Scotland ought to be more than a virtual nation with a popular cultural consciousness. Scotland is a subsidiary nation within the UK state. It is currently engaged in the process of incremental devolution which ought to lead inevitably to greater sovereign authority.
     Scotland ought to have sufficient cultural confidence, to express national consciousness that includes the need for a nation state. Scotland is a neo-nation with national civic institutions, national cultural characteristics and intellectual sensibilities (ways of feeling) that are and can be shared.

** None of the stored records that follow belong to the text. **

Si 2.014 8.388 -5.04
Ru 2.829 10.69 -4.254
Ru 0.043 9.341 -4.163
Ru 5.519 9.636 -4.185
Ru 8.355 10.632 -4.11
Si 4.25 7.816 -3.409
Si 9.155 8.357 -3.322
Si 0.818 7.128 -3.124
Si 10.276 10.812 -2.473
Si 6.375 6.316 -2.436
Si 1.948 9.546 -2.356
Si 3.503 5.043 -2.276
Si 4.875 10.945 -2.305
Si 3.562 13.954 -2.323
Si 9.615 5.432 -2.211
Si 7.265 9.676 -2.208
Ru 2.818 2.778 -1.49
Ru 2.75 7.345 -1.47
Ru 0.003 3.828 -1.4
Ru 5.548 4.17 -1.424
Ru 5.535 8.335 -1.429
Ru 0.004 8.582 -1.398
Ru 2.794 11.735 -1.44
Ru 11.077 12.749 -1.406
Ru 5.543 13.039 -1.383
Ru 8.266 2.816 -1.339
Ru 8.335 7.339 -1.344
Ru 8.276 11.752 -1.337
Si 1.336 5.576 -0.617
Si 1.478 14.336 -0.597
Si 7.562 5.044 -0.506
Si 3.823 9.591 -0.472
Si 9.158 9.559 -0.462
Si 7.528 13.988 -0.5
Si 0.834 1.86 -0.36
Si 4.714 15.24 -0.381
Si 4.739 6.33 -0.336
Si 0.804 10.814 -0.321
Si 6.397 2.627 0.223
Si 10.266 16.025 0.246
Si 10.231 7.125 0.323
Si 6.344 11.583 0.316
Si 3.497 3.966 0.387
Si 1.898 8.334 0.508
Si 3.547 12.856 0.494
Si 6.952 16.91 0.541
Si 9.69 3.481 0.559
Si 7.06 8.127 0.572
Si 9.601 12.524 0.556
Ru 2.805 6.139 1.288
Ru 2.694 10.647 1.304
Ru 2.803 15.097 1.3
C 4.76 2.71 1.434
Ru 5.529 4.769 1.363
Ru 11.074 5.167 1.369
Ru 8.233 6.174 1.425
Ru 11.051 9.322 1.368
Ru 5.517 9.642 1.364
Ru 8.337 10.641 1.442
Ru 5.532 13.832 1.361
Ru 11.08 14.125 1.365
Ru 8.266 15.114 1.435
Si 1.515 3.604 2.191
Si 4.087 7.993 2.158
Si 1.466 12.528 2.18
Si 7.551 3.915 2.251
Si 9.085 8.399 2.285
Si 7.521 12.879 2.256
Si 4.714 11.588 2.441
Si 0.795 7.075 2.493
Si 6.355 6.299 3.046
Si 10.258 10.821 3.072
Si 1.945 9.514 3.201
Si 9.569 5.373 3.315
Si 7.013 9.858 3.324
Ru 2.731 7.295 4.064
Ru 5.535 8.248 4.112
Ru 11.068 8.607 4.141
Ru 8.341 7.275 4.199
Si 3.936 9.725 4.855
Si 9.066 9.515 5.017

One interstitial Ni atom (NiRu32Si48, charge +2), relaxed in r2SCAN:
81
Lattice="0 8.9462 -5.5363 0 8.9462 5.5363 11.0841 0 0" pbc="T T T"
Si 2.026 8.36 -5.026
Ru 0.002 9.173 -4.153
Ru 5.545 9.625 -4.154
Ru 2.748 10.635 -4.229
Ru 8.341 10.635 -4.077
Si 4.069 8.022 -3.341
Si 9.062 8.361 -3.281
Si 0.812 7.076 -3.086
Si 4.734 11.564 -3.077
Si 6.346 6.336 -2.495
Si 10.2 10.644 -2.376
Si 3.542 5.027 -2.292
Si 1.997 9.509 -2.3
Si 3.65 14.045 -2.254
Si 9.575 5.336 -2.202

     Scotland ought to have self-determination as a fundamental principle of natural justice and as a common good. Scotland is intellectually sovereign, yet politically subservient. This contradiction inhibits, represses and indeed prevents an empowering collective sense of national consciousness that should be able to translate into liberal nationalism.

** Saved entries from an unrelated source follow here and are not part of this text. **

Relaxed point defects in Rh2MgO4 (Fd-3m)

Each is one defect in a periodic cell, named by the atoms that it adds and removes. Nearby atoms may have rearranged, and its site needn't be the most stable one. Unless it was free, the lattice is the bulk crystal's, which may come from another functional.

N in place of one O atom (Mg12NO47Rh24, charge +1), loosely relaxed in r2SCAN:
84
Lattice="8.5478 4.2739 -4.2739 4.2739 -8.5478 -4.2739 -4.2739 -4.2739 -8.5478" pbc="T T T"
Rh 8.629 -6.495 -14.943
O 6.528 -6.313 -14.878
O 2.227 -8.627 -12.92
O 8.491 -6.345 -12.895
O 6.513 -4.358 -12.909
O 4.185 -2.052 -12.903
Rh 2.149 -10.669 -12.803
Rh 4.281 -8.527 -12.834
O 4.381 -6.473 -12.752
Rh 6.431 -6.406 -12.832
O 6.331 -8.454 -12.74
Mg 5.357 -3.195 -11.751
Mg 1.074 -7.492 -11.747
N 2.092 -10.721 -10.872
O 4.375 -8.433 -10.783
O 6.339 -6.481 -10.786
O 0.069 -4.185 -10.762
O 8.632 -4.164 -10.771
O 2.03 -2.225 -10.767
O 4.287 0.017 -10.806
Rh -2.121 -8.555 -10.69
Rh 6.416 -8.538 -10.686
Rh 4.281 -6.39 -10.694
Rh 2.125 -4.268 -10.683
Rh 6.32 0.097 -10.67
O -0.061 -8.714 -10.609
O 2.227 -6.325 -10.605
O 4.181 -4.333 -10.607
O 6.5 -2.016 -10.597
Mg 3.248 -9.56 -9.596
Mg -1.076 -5.34 -9.613
Mg 7.475 -5.326 -9.612
Mg 3.158 -1.109 -9.589
Rh 2.132 -6.398 -8.552
O 4.179 -6.313 -8.644
O 10.761 -4.351 -8.629
O 2.21 -4.344 -8.628
Rh 4.266 -4.26 -8.552
Rh 12.805 -4.283 -8.564
Rh 6.4 -2.108 -8.552
O -0.086 -2.034 -8.639
O 8.449 -2.026 -8.633
O 6.472 -0.047 -8.621
Rh 0.012 -8.554 -8.55
O 2.061 -8.445 -8.455
O 0.074 -6.498 -8.467
O 8.625 -6.494 -8.469
O -2.247 -4.183 -8.464
O 6.321 -4.156 -8.477
O 4.352 -2.21 -8.457
Mg 5.343 -7.462 -7.503
Mg 1.046 -3.2 -7.471
Mg 9.615 -3.182 -7.483
Mg 5.346 1.078 -7.434
O 2.04 -6.475 -6.497
O 4.356 -4.188 -6.501
O 6.328 -2.193 -6.501
O 8.652 0.099 -6.502
Rh 2.134 -8.53 -6.409
Rh -0.016 -6.389 -6.414
Rh 8.531 -6.404 -6.42
O 6.484 -6.299 -6.399
Rh 6.409 -4.257 -6.427
Rh 4.273 -2.135 -6.404
O 4.192 -8.613 -6.329
O -0.176 -4.329 -6.336
O 8.462 -4.346 -6.339
O 2.215 -2.047 -6.327
O 4.191 -0.087 -6.314
O 6.506 2.242 -6.318
Mg 3.208 -5.34 -5.344
Mg 7.485 -1.051 -5.342
O 2.218 -0.088 -4.361
Rh -0.014 -4.253 -4.277
Rh 2.14 -2.136 -4.274
O 4.193 -2.058 -4.347
Rh 4.268 -0.002 -4.268
Rh 6.403 2.14 -4.272
O 4.365 -6.514 -4.189
O 2.043 -4.195 -4.195
O 0.092 -2.204 -4.183
O 6.321 0.089 -4.189
O 2.063 -2.228 -2.221
Rh 0.008 -2.127 -2.136

N in place of one O atom (Mg26NO103Rh52, charge -1), relaxed in r2SCAN:
182
Lattice="12.8217 0 -4.2739 4.2739 -12.8217 0 0 4.2739 -12.8217" pbc="T T T"
Mg 13.883 -7.476 -16.021
O 10.613 -6.497 -15.04
Rh 14.954 -4.274 -14.957
O 12.899 -4.186 -15.044
Rh 12.823 -2.135 -14.962
Rh 10.682 -0.001 -14.959
O 8.627 0.08 -15.04
Rh 8.545 2.134 -14.959
O 10.599 2.052 -15.041
O 12.733 -8.638 -14.874
O 14.945 -6.311 -14.858
O 10.766 -2.056 -14.876
O 12.731 -0.084 -14.876
Mg 11.763 -5.349 -13.892
Mg 7.479 -1.07 -13.887
Mg 11.758 3.211 -13.897
O 10.763 -8.629 -12.902
O 8.472 -6.323 -12.91
O 15.039 -4.353 -12.902
O 6.501 -4.35 -12.91
O 4.194 -2.059 -12.903
O 12.741 -2.055 -12.906
O 2.222 -0.088 -12.912
O 10.765 -0.082 -12.905
O 8.464 2.219 -12.905
O 6.32 -8.479 -12.753
Rh 12.82 -8.547 -12.82
O 4.343 -6.501 -12.753
Rh 6.414 -6.408 -12.784
Rh 14.955 -6.409 -12.822
Rh 8.552 -4.272 -12.825
Rh 10.687 -2.138 -12.822
Rh 4.276 -0.002 -12.821
Rh 12.822 0 -12.822
Rh 6.409 2.138 -12.821
O 14.874 -8.465 -12.739
O 12.9 -6.496 -12.729
O 10.612 -4.192 -12.739
O 8.634 -2.214 -12.738
O 6.331 0.083 -12.739
O 4.357 2.052 -12.74
O 12.905 2.052 -12.741
Mg 13.891 -3.206 -11.755
Mg 1.075 1.061 -11.75
Mg 9.617 1.071 -11.756
Mg 9.603 -7.474 -11.748
Mg 5.348 -3.219 -11.749
O 4.343 -8.479 -10.775
O 12.905 -8.465 -10.765
N 6.289 -6.533 -10.807
O 14.881 -6.495 -10.755
O 8.641 -4.183 -10.767
O 2.057 -2.208 -10.771
O 10.608 -2.217 -10.767
O 4.368 0.078 -10.77
O 12.903 0.083 -10.767
O 6.34 2.059 -10.77
Rh 6.414 -8.51 -10.682
Rh 14.959 -8.547 -10.687
Rh 4.312 -6.408 -10.682
Rh 12.826 -6.412 -10.68
Rh 10.689 -4.272 -10.685
Rh 8.553 -2.134 -10.685
Rh 6.417 0.004 -10.686
Rh 4.274 2.134 -10.682
O 8.472 -8.635 -10.595
O 10.769 -6.327 -10.598
O 12.746 -4.357 -10.6
O 4.186 -4.35 -10.597
O 6.498 -2.053 -10.601
O 8.472 -0.077 -10.602
O 2.238 2.123 -10.586
O 10.766 2.22 -10.607
Mg 11.752 -9.613 -9.617
Mg 7.475 -5.347 -9.621
Mg 3.204 -1.059 -9.623
Mg 11.756 -1.067 -9.616
Rh 14.956 -10.684 -8.551
O 6.499 -8.636 -8.624
O 15.041 -8.631 -8.631
O 4.186 -6.321 -8.624
O 12.744 -6.327 -8.625
O 10.77 -4.355 -8.628
O 8.468 -2.052 -8.629
O 6.496 -0.076 -8.631
O 4.194 2.217 -8.627
O 12.902 -10.766 -8.469
Rh 8.55 -8.55 -8.544
O 10.608 -8.463 -8.462
O 8.639 -6.492 -8.455
Rh 10.687 -6.411 -8.543
Rh 4.272 -4.269 -8.546
Rh 12.825 -4.274 -8.547
O 6.33 -4.181 -8.457
O 4.357 -2.209 -8.467
O 12.905 -2.219 -8.468
Rh 6.411 -2.133 -8.547
Rh 8.549 0.003 -8.549
O 2.052 0.077 -8.461
O 10.604 0.083 -8.469
Rh 2.139 2.133 -8.548
Mg 5.347 -7.474 -7.493
Mg 13.892 -7.482 -7.479
Mg 9.616 -3.206 -7.481
Mg 5.341 1.07 -7.48
O 6.325 -10.765 -6.483
O 14.874 -10.767 -6.497
O 8.63 -8.465 -6.484
O 10.605 -6.493 -6.488
O 4.359 -4.188 -6.488
O 12.905 -4.195 -6.493
O 6.329 -2.213 -6.491
O 8.628 0.083 -6.494
Rh 12.821 -10.685 -6.414
Rh 10.684 -8.548 -6.409
Rh 8.549 -6.41 -6.407
Rh 6.411 -4.269 -6.409
Rh 4.274 -2.135 -6.412
Rh 12.822 -2.138 -6.411
Rh 2.135 0.002 -6.41
Rh 10.685 0 -6.412
Rh 0 2.138 -6.415
O 10.766 -10.602 -6.33
O 4.193 -8.628 -6.333
O 12.739 -8.631 -6.331
O 6.495 -6.323 -6.328
O 15.041 -6.332 -6.331
O 8.467 -4.354 -6.327
O 2.22 -2.055 -6.331
O 10.766 -2.056 -6.33
O 4.19 -0.081 -6.33
O 12.737 -0.085 -6.34
Mg 7.473 -9.618 -5.333
Mg 16.033 -9.623 -5.338
Mg 3.209 -5.343 -5.344
Mg 11.755 -5.342 -5.34
Mg 7.48 -1.066 -5.341
O 4.183 -10.6 -4.363
O 12.738 -10.602 -4.364
O 10.766 -8.632 -4.355
O 8.465 -6.326 -4.35
O 6.494 -4.35 -4.351
O 4.191 -2.056 -4.357
O 12.737 -2.067 -4.359
O 2.22 -0.09 -4.358
O 10.755 -0.085 -4.359
Rh 10.686 -10.687 -4.273
Rh 4.275 -8.546 -4.277
Rh 12.822 -8.548 -4.274
Rh 6.41 -6.405 -4.27
Rh 8.547 -4.273 -4.272
Rh 2.137 -2.14 -4.275
Rh 10.684 -2.137 -4.274
Rh 4.274 0.001 -4.274
Rh 12.819 -0.003 -4.277
O 8.636 -10.77 -4.197
O 6.326 -8.454 -4.197
O 14.874 -8.467 -4.192
O 4.357 -6.491 -4.191
O 12.905 -6.492 -4.194
O 2.057 -4.194 -4.195
O 10.602 -4.194 -4.192
O 8.627 -2.218 -4.192
O 6.329 0.081 -4.191
Mg 5.346 -11.747 -3.213
Mg 9.616 -7.481 -3.205
Mg 5.34 -3.204 -3.203
O 6.511 -10.584 -2.151
O 4.356 -8.465 -2.223
O 6.326 -6.481 -2.216
O 2.055 -2.223 -2.222
O 4.355 0.083 -2.222
Rh 8.548 -10.683 -2.142
O 8.469 -8.627 -2.057
Rh 6.413 -8.548 -2.141
Rh 4.275 -6.413 -2.136
O 4.191 -4.357 -2.055
Rh 2.137 -4.276 -2.14
O 6.49 -2.056 -2.055
Rh 6.407 0 -2.136
Mg 3.199 -1.064 -1.063
Rh 2.139 -6.414 -0.001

     It is this journey from national consciousness to a progressive liberal nationalism that is the task of this generation.
     The ‘ought’ and ‘is’ dichotomy, dialectal in essence, is used  and profoundly explained in the first two pages of ‘Questioning Sovereignty’ by the wonderfully erudite Scot, Sir Neil MacCormick, whose passing we should remember today, the second anniversary of his death.
     Born in Glasgow on 27 May 1941, Professor MacCormick had a quite remarkable academic career in legal philosophy with over 30 years of academic leadership to the law faculty at Edinburgh University and indeed at universities around the world.  

He argues with enormous skill the case for the development of a liberal nationalism – ‘the just state’. This draws a very sharp line in the sand from the chauvinistic, cultural and ethnic nationalism seen elsewhere.

     But he did more. He engaged his immense intellect actively in studying, campaigning for and demanding self-determination for Scotland. As an MEP from 1999 to 2004 he became increasingly involved with European policy particularly with respect to the growing demand for autonomy from latent nations within larger states. (He also looked after Scotland’s whisky, ferries and fisheries while starring as a piper.)
     His work on re-defining and re-formating the concept of national sovereignty is vitally important (see the essay ‘A Kind of Nationalism’ in his book).  He argues with enormous skill the case for the development of a liberal nationalism – ‘the just state’. This draws a very sharp line in the sand from the chauvinistic, cultural and ethnic nationalism seen elsewhere.
     He also worked assiduously in redefining sovereignty within the wider pan-European political commonwealth in which sovereignty might be expressed within political arrangements beyond the boundaries of the traditional nation-state. His defining nationalist principle is ‘the members of a nation are as such in principle entitled to effective organs of political self-government within the world order of sovereign or post-sovereign states’.
     He was profoundly influenced by Yael Tamir whose book ‘Liberal Nationalism’ impressed him greatly. In particular a politics of national belonging, comprising societies of individuals with a shared consciousness, which Tamir calls ‘contextual individuals’.  
     MacCormick should be remembered again on his birthday (27 May) and his work celebrated by being made known. But a greater tribute to the great man would see a devolved assembly in Edinburgh after 5 May with a mandate to hasten the process towards a liberal national sovereignty.

Kirkcaldy-born Thom Cross is a former head of the Jamaica School of Drama at the Edna Manley Centre in Kingston and has worked in the Caribbean for over 30 years.